Talk of a new convention center may have been years in the making, but the centerpiece of the $1.3 billion Convention Center district enhancement project (which includes a four Diamond Headquarters Hotel, spa, and slew of restaurants and retail spaces) will debut with a bang in 2023. This is just a hint of the new happenings on the horizon. “Greater Fort Lauderdale has evolved from a spring break haven to a sophisticated, upscale tourism destination,” said Amaury Piedra, chairman of the Broward County Tourism Coalition Committee and general manager of the Pier Sixty-Six Hotel & Marina. “Renovating and expanding the Convention Center is another key building block in our growth as a world-class community.”
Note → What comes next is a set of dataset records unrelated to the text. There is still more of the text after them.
Calculated properties

Task: estimate the PET-OMat-S (machine-learned potential) result for Co5 Cu2 (P3m1).
Answer: E_form 0.06 eV/atom

Q: What does r2SCAN give for an Os substitutional on Ir (OsIr) (site 2 of 2) in Ir1 Mg3 O6 (R-3) (1 out of 4) (remark: not the ground state)?
A: The theoretical largest eigenvalue gap in the neighborhood of the Fermi level is 0.367 eV and the theoretical energy separation between the highest filled and lowest empty states is 0.000 eV.

Task: estimate the BLYP result for the (110) surface of Pt3 V2 Zn1 (P4/mmm) (thickness t = 3.8 Å) (remark: doubtful: it includes the strain energy of another functional's geometry).
Answer: surface energy per unit area 1.61 J/m^2

Q: What does PBEsol give for Au2 Ti1 Zn2 (Cmcm)?
A: The E_form is -0.31 eV/atom.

Formula & Space group & Case & Functional & Volume [Å³ per atom] \\
\hline
Fe4AlSi3 & P4/mmm & - & MS-PBEl & 10.5 \\
CoSbTe & Pmn21 & - & GGA-PBEsol & 20.3 \\
C2H7ClN4O5 & P21/c & 2 GPa & r²SCAN+D3(BJ) & 8.5 \\
ScSbS & P4/nmm & - & GGA-PBEsol & 21.1 \\
MoCo7 & Pmmm & - & GGA-PBEsol & 10.9 \\
NaAgI6 & P-1 & - & GGA-PBEsol & 41.0 \\
Ti2Sb2TeSe & Imm2 & - & r²SCAN & 22.3 \\
CuHg2GaS4 & C2 & - & r²SCAN & 22.0 \\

DFT (r2SCAN) gives Ti3GeN (Cmcm) an atomic volume of 13.4 Å³/atom.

Calculated properties

compound  space group  system  theory  remark  result
beta-Si3N4  P63/m  interstitial Rh, net spin 2 μB at charge +1 and 1 μB at charge 0  hybrid DFT (HSE06)  such values missed their lab check  emission width at 0 K (electron capture at charge +1) 0.54 eV; emission width at 0 K (hole capture at charge 0) 0.57 eV
α-quartz SiO₂  #154  palladium on the silicon site, M_tot = 2 μ_B at q = 0, M_tot = 1 μ_B at q = -1, metastable state at q = 0  DFT (r2SCAN)  a lower state was found; such values missed their lab check  emission width at 0 K (electron capture at charge 0) 0.53 eV; emission width at 0 K (hole capture at charge -1) 0.52 eV
Ge  -  substitutional manganese, overall spin moment 4 μB when the defect charge is -1, 5 μB when it is -2  HISS  such values missed their lab check  emission width at 0 K (electron capture at charge -1) 0.08 eV; emission width at 0 K (hole capture at charge -2) 0.06 eV
monoclinic HfO2  P21/c  P on O's site, on the O site with 3 Hf neighbours at a mean 2.08 Å, net spin 1 μB at charge +2 and 0 μB at charge +1, in a metastable form at charge +1  hybrid DFT (HSE06)  it has rearranged away from the named sites; one charge is never the lowest (negative U); such values missed their lab check  emission width at 0 K (electron capture at charge +2) 0.50 eV
GaN  -  oxygen in an interstitial position, M_tot = 1 μ_B at q = -1, M_tot = 0 μ_B at q = -2, metastable state at q = -2  hybrid DFT (HSE06)  one charge is never the lowest (negative U); such values missed their lab check  emission width at 0 K (hole capture at charge -2) 0.45 eV
4H-SiC  -  native silicon interstitial, M_tot = 0 μ_B at q = +4, M_tot = 1 μ_B at q = +3, metastable state at q = +3  DD-r2SCAN  one charge is never the lowest (negative U); an unsure charge correction; such values missed their lab check  emission width at 0 K (electron capture at charge +4) 0.32 eV; emission width at 0 K (hole capture at charge +3) 0.47 eV
Si  -  substitutional niobium, overall spin moment 1 μB when the defect charge is 0, 2 μB when it is -1  hybrid DFT (HSE06)  such values missed their lab check  emission width at 0 K (electron capture at charge 0) 0.07 eV; emission width at 0 K (hole capture at charge -1) 0.07 eV
corundum (Al₂O₃)  -  selenium on the oxygen site, overall spin moment 1 μB when the defect charge is +5, 0 μB when it is +4  HISS  it has rearranged away from the named sites; an unsure charge correction; such values missed their lab check  emission width at 0 K (electron capture at charge +5) 0.60 eV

We’re heralding a revival period of Broward County’s iconic sports venues. Greater Fort Lauderdale alone is home to more than 300 sports venues, from aquatic complexes in Coral Springs and Plantation to soccer fields and sheets of ice where the pros play (BB&T Center, we’re looking at you). This year marks the milestone 25th anniversary season for the Florida Panthers, which, as Panthers President & CEO Matthew Caldwell says, is “about celebrating Panthers history with our loyal fans, paying tribute to our community and charting a course for the next 25 years of Panthers hockey in South Florida.” As part of the festivities, alumni like Billy Lindsay, Ed Jovanovski, Stephen Weiss, Olli Jokinen will mix and mingle with fans at some of the “Legacy Saturdays” home games.

Broward County already brings more than 300 sporting events a year, including the Kreul Classic, the country's largest televised high school basketball tournament; the Masters-level Florida Lacrosse Classic; and the A1A Marathon, a 26.2-mile course through South Florida where the ocean serves as the finish line marker. Now, you can except even more top-notch events when the 64-acre Lockhart stadium launches its inaugural season in Major League Soccer (MLS) in March 2020, reopening following a $60 million renovation plan funded by Inter Miami CF.

As part of the 50-year agreement, David Beckham’s group will construct a new, 18,000-seat stadium, training facility, soccer fields, playground, and public running and walking trails. “Fort Lauderdale acted quickly and decisively to secure this arrangement that moves our city to the next level as a quality place to live,” said City of Fort Lauderdale mayor, Dean J. Trantalis. “Together we greatly expand soccer opportunities for our youth and obtain a signature public park while also gaining an important role in the future of professional soccer in America.”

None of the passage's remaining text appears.